A less demanding option would be to use GoogleMaps or OpenLayers to overlay the camps on internet based maps. We could pull in the data with Javascript or you could upload every month as a layer in Fusion Tables (time consuming). Then, using Javascript (no getting around it) cycle through the dates at a set interval. It would be possible to give users the ability to stop the cycle, click on camps to get more information and to see the camps as a heatmap. There are ways of customizing the way the data is displayed, although using Google or OL will limit your options (especially Fusion Tables) or give you headaches. The learning curve here can also be steep if you don't already have experience with Javascript. Speed is probably the biggest issue. Fusion Tables is able to load layers pretty quickly but loading layers on the fly is not the strong suit of GoogleMaps. Here is a basic version I threw together [Update 6/2021: The whole point of this paragraph was to show that doing something like this didn't work and after Google discontinued Fusion Tables, it definitely does not work but it may not even load at this point]:

If you click on the Start Slides button, blobs come up where camps are. The placement is right but it is not rendering the heat map like I hoped it would. It also has trouble removing the blobs (possibly a problem with my code but I suspect a problem with loading layers automatically). A slide show won't work, although an option might be to let users pick the dates and get a more in depth view of each time period.

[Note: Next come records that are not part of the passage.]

Relaxed structures: InGa4P4Sb

A uniaxial stress strained InGa4P4Sb along [0001]. Positive strain is tensile. Indices refer to the conventional cell of the ordered crystal (R3m). The atoms and the rest of the lattice relaxed, so that the only stress is the imposed one.

InGa4P4Sb (R3m), relaxed in r2SCAN (VASP):
{"group": "R3m", "cell": {"a": 4.015, "c": 49.329}, "sites": [["Ga", "3a", 0, 0, 0.2023], ["Ga", "3a", 0, 0, 0.4028], ["Ga", "3a", 0, 0, 0.5984], ["Ga", "3a", 0, 0, 0.9946], ["In", "3a", 0, 0, 0.8025], ["P", "3a", 0, 0, 0.2503], ["P", "3a", 0, 0, 0.4501], ["P", "3a", 0, 0, 0.6464], ["P", "3a", 0, 0, 0.8542], ["Sb", "3a", 0, 0, 0.0482]]}

InGa4P4Sb (R3m), relaxed in LDA (SIESTA):
{"group": "R3m", "cell": {"a": 3.988, "c": 48.944}, "sites": [["Ga", "3a", 0, 0, 0.2024], ["Ga", "3a", 0, 0, 0.4028], ["Ga", "3a", 0, 0, 0.5983], ["Ga", "3a", 0, 0, 0.9943], ["In", "3a", 0, 0, 0.8027], ["P", "3a", 0, 0, 0.2505], ["P", "3a", 0, 0, 0.4502], ["P", "3a", 0, 0, 0.6465], ["P", "3a", 0, 0, 0.8544], ["Sb", "3a", 0, 0, 0.0479]]}

InGa4P4Sb (R3m), -1% uniaxial strain along [0001], relaxed in PBEsol (VASP):
{"group": "R3m", "cell": {"a": 4.011, "c": 48.685}, "sites": [["Ga", "3a", 0, 0, 0.006], ["Ga", "3a", 0, 0, 0.4018], ["Ga", "3a", 0, 0, 0.5972], ["Ga", "3a", 0, 0, 0.7977], ["In", "3a", 0, 0, 0.1973], ["P", "3a", 0, 0, 0.1454], ["P", "3a", 0, 0, 0.3535], ["P", "3a", 0, 0, 0.5496], ["P", "3a", 0, 0, 0.7494], ["Sb", "3a", 0, 0, 0.9521]]}

InGa4P4Sb (R3m), -1% uniaxial strain along [0001], relaxed in r2SCAN (VASP):
{"group": "R3m", "cell": {"a": 4.023, "c": 48.835}, "sites": [["Ga", "3a", 0, 0, 0.2023], ["Ga", "3a", 0, 0, 0.4026], ["Ga", "3a", 0, 0, 0.5984], ["Ga", "3a", 0, 0, 0.9945], ["In", "3a", 0, 0, 0.8024], ["P", "3a", 0, 0, 0.2505], ["P", "3a", 0, 0, 0.4502], ["P", "3a", 0, 0, 0.6466], ["P", "3a", 0, 0, 0.8544], ["Sb", "3a", 0, 0, 0.0483]]}

InGa4P4Sb (R3m), -1% uniaxial strain along [0001], relaxed in LDA (SIESTA):
{"group": "R3m", "cell": {"a": 3.996, "c": 48.459}, "sites": [["Ga", "3a", 0, 0, 0.2023], ["Ga", "3a", 0, 0, 0.4027], ["Ga", "3a", 0, 0, 0.5982], ["Ga", "3a", 0, 0, 0.9941], ["In", "3a", 0, 0, 0.8026], ["P", "3a", 0, 0, 0.2506], ["P", "3a", 0, 0, 0.4504], ["P", "3a", 0, 0, 0.6466], ["P", "3a", 0, 0, 0.8546], ["Sb", "3a", 0, 0, 0.048]]}

InGa4P4Sb (R3m), -0.5% uniaxial strain along [0001], relaxed in PBEsol (VASP):
{"group": "R3m", "cell": {"a": 4.006, "c": 48.931}, "sites": [["Ga", "3a", 0, 0, 0.0059], ["Ga", "3a", 0, 0, 0.4017], ["Ga", "3a", 0, 0, 0.5971], ["Ga", "3a", 0, 0, 0.7976], ["In", "3a", 0, 0, 0.1973], ["P", "3a", 0, 0, 0.1455], ["P", "3a", 0, 0, 0.3535], ["P", "3a", 0, 0, 0.5497], ["P", "3a", 0, 0, 0.7495], ["Sb", "3a", 0, 0, 0.9521]]}

InGa4P4Sb (R3m), -0.5% uniaxial strain along [0001], relaxed in r2SCAN (VASP):
{"group": "R3m", "cell": {"a": 4.019, "c": 49.082}, "sites": [["Ga", "3a", 0, 0, 0.0054], ["Ga", "3a", 0, 0, 0.4016], ["Ga", "3a", 0, 0, 0.5973], ["Ga", "3a", 0, 0, 0.7977], ["In", "3a", 0, 0, 0.1976], ["P", "3a", 0, 0, 0.1457], ["P", "3a", 0, 0, 0.3535], ["P", "3a", 0, 0, 0.5499], ["P", "3a", 0, 0, 0.7496], ["Sb", "3a", 0, 0, 0.9518]]}

InGa4P4Sb (R3m), -0.5% uniaxial strain along [0001], relaxed in LDA (SIESTA):
{"group": "R3m", "cell": {"a": 3.992, "c": 48.703}, "sites": [["Ga", "3a", 0, 0, 0.0058], ["Ga", "3a", 0, 0, 0.4017], ["Ga", "3a", 0, 0, 0.5973], ["Ga", "3a", 0, 0, 0.7977], ["In", "3a", 0, 0, 0.1973], ["P", "3a", 0, 0, 0.1455], ["P", "3a", 0, 0, 0.3535], ["P", "3a", 0, 0, 0.5497], ["P", "3a", 0, 0, 0.7495], ["Sb", "3a", 0, 0, 0.9521]]}

InGa4P4Sb (R3m), +0.5% uniaxial strain along [0001], relaxed in PBEsol (VASP):
{"group": "R3m", "cell": {"a": 3.999, "c": 49.423}, "sites": [["Ga", "3a", 0, 0, 0.0058], ["Ga", "3a", 0, 0, 0.4017], ["Ga", "3a", 0, 0, 0.597], ["Ga", "3a", 0, 0, 0.7975], ["In", "3a", 0, 0, 0.1972], ["P", "3a", 0, 0, 0.1456], ["P", "3a", 0, 0, 0.3537], ["P", "3a", 0, 0, 0.5498], ["P", "3a", 0, 0, 0.7496], ["Sb", "3a", 0, 0, 0.9522]]}

InGa4P4Sb (R3m), +0.5% uniaxial strain along [0001], relaxed in r2SCAN (VASP):
{"group": "R3m", "cell": {"a": 4.011, "c": 49.575}, "sites": [["Ga", "3a", 0, 0, 0.0054], ["Ga", "3a", 0, 0, 0.4016], ["Ga", "3a", 0, 0, 0.5971], ["Ga", "3a", 0, 0, 0.7976], ["In", "3a", 0, 0, 0.1974], ["P", "3a", 0, 0, 0.1458], ["P", "3a", 0, 0, 0.3536], ["P", "3a", 0, 0, 0.5499], ["P", "3a", 0, 0, 0.7497], ["Sb", "3a", 0, 0, 0.9518]]}

InGa4P4Sb (R3m), +0.5% uniaxial strain along [0001], relaxed in LDA (SIESTA):
{"group": "R3m", "cell": {"a": 3.984, "c": 49.193}, "sites": [["Ga", "3a", 0, 0, 0.0057], ["Ga", "3a", 0, 0, 0.4016], ["Ga", "3a", 0, 0, 0.5972], ["Ga", "3a", 0, 0, 0.7975], ["In", "3a", 0, 0, 0.1972], ["P", "3a", 0, 0, 0.1457], ["P", "3a", 0, 0, 0.3536], ["P", "3a", 0, 0, 0.5498], ["P", "3a", 0, 0, 0.7496], ["Sb", "3a", 0, 0, 0.9521]]}

InGa4P4Sb (R3m), +1% uniaxial strain along [0001], relaxed in PBEsol (VASP):
{"group": "R3m", "cell": {"a": 3.994, "c": 49.668}, "sites": [["Ga", "3a", 0, 0, 0.2026], ["Ga", "3a", 0, 0, 0.4031], ["Ga", "3a", 0, 0, 0.5984], ["Ga", "3a", 0, 0, 0.9942], ["In", "3a", 0, 0, 0.8029], ["P", "3a", 0, 0, 0.2503], ["P", "3a", 0, 0, 0.4501], ["P", "3a", 0, 0, 0.6463], ["P", "3a", 0, 0, 0.8543], ["Sb", "3a", 0, 0, 0.0478]]}

InGa4P4Sb (R3m), +1% uniaxial strain along [0001], relaxed in r2SCAN (VASP):
{"group": "R3m", "cell": {"a": 4.007, "c": 49.822}, "sites": [["Ga", "3a", 0, 0, 0.2025], ["Ga", "3a", 0, 0, 0.4029], ["Ga", "3a", 0, 0, 0.5985], ["Ga", "3a", 0, 0, 0.9946], ["In", "3a", 0, 0, 0.8026], ["P", "3a", 0, 0, 0.2502], ["P", "3a", 0, 0, 0.45], ["P", "3a", 0, 0, 0.6463], ["P", "3a", 0, 0, 0.8542], ["Sb", "3a", 0, 0, 0.0481]]}

InGa4P4Sb (R3m), +1% uniaxial strain along [0001], relaxed in LDA (SIESTA):
{"group": "R3m", "cell": {"a": 3.98, "c": 49.438}, "sites": [["Ga", "3a", 0, 0, 0.2025], ["Ga", "3a", 0, 0, 0.4029], ["Ga", "3a", 0, 0, 0.5985], ["Ga", "3a", 0, 0, 0.9944], ["In", "3a", 0, 0, 0.8028], ["P", "3a", 0, 0, 0.2504], ["P", "3a", 0, 0, 0.4501], ["P", "3a", 0, 0, 0.6464], ["P", "3a", 0, 0, 0.8543], ["Sb", "3a", 0, 0, 0.0478]]}

InGa4P4Sb (R3m), +1% uniaxial strain along [0001], other dimensions held, relaxed in PBEsol (VASP):
{"group": "R3m", "cell": {"a": 4.002, "c": 49.668}, "sites": [["Ga", "3a", 0, 0, 0.0058], ["Ga", "3a", 0, 0, 0.4016], ["Ga", "3a", 0, 0, 0.5969], ["Ga", "3a", 0, 0, 0.7975], ["In", "3a", 0, 0, 0.1971], ["P", "3a", 0, 0, 0.1457], ["P", "3a", 0, 0, 0.3537], ["P", "3a", 0, 0, 0.5499], ["P", "3a", 0, 0, 0.7497], ["Sb", "3a", 0, 0, 0.9522]]}

InGa4P4Sb (R3m), +1% uniaxial strain along [0001], other dimensions held, relaxed in r2SCAN (VASP):
{"group": "R3m", "cell": {"a": 4.015, "c": 49.822}, "sites": [["Ga", "3a", 0, 0, 0.2025], ["Ga", "3a", 0, 0, 0.4029], ["Ga", "3a", 0, 0, 0.5985], ["Ga", "3a", 0, 0, 0.9946], ["In", "3a", 0, 0, 0.8026], ["P", "3a", 0, 0, 0.2502], ["P", "3a", 0, 0, 0.4501], ["P", "3a", 0, 0, 0.6463], ["P", "3a", 0, 0, 0.8542], ["Sb", "3a", 0, 0, 0.0481]]}

InGa4P4Sb (R3m), +1% uniaxial strain along [0001], other dimensions held, relaxed in LDA (SIESTA):
{"group": "R3m", "cell": {"a": 3.987, "c": 49.438}, "sites": [["Ga", "3a", 0, 0, 0.2025], ["Ga", "3a", 0, 0, 0.4029], ["Ga", "3a", 0, 0, 0.5985], ["Ga", "3a", 0, 0, 0.9944], ["In", "3a", 0, 0, 0.8028], ["P", "3a", 0, 0, 0.2504], ["P", "3a", 0, 0, 0.4501], ["P", "3a", 0, 0, 0.6464], ["P", "3a", 0, 0, 0.8543], ["Sb", "3a", 0, 0, 0.0479]]}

Another option is to use a GIS program like QGIS, a free and open source GIS software. The disadvantage of this option is that your output is not interactive. The user can't click on the map once you have exported it to an image or a movie. The advantage is that QGIS allows for easier customization and it has plugins like TimeManager, which takes care of cycling through the data. The other advantage is that clips and images can be shared more easily than a web map that needs to pull data constantly from the internet, and the framerate is not dependent on how fast Google or OSM can load the layers.

With these tools in mind, I decided to go with the last. The web application was too much work for too small a payoff. A web-based map is an attractive choice if you think users will want to pan in and out a lot and to stop on certain sites to look at the data. But the tradeoff was that the map would not load 432 different data sets very smoothly. The effect I was going for was a broad visualization of the gulag's development that would look seemless. For this purpose, having a GIS program generate a series of images to turn into a clip was the best option.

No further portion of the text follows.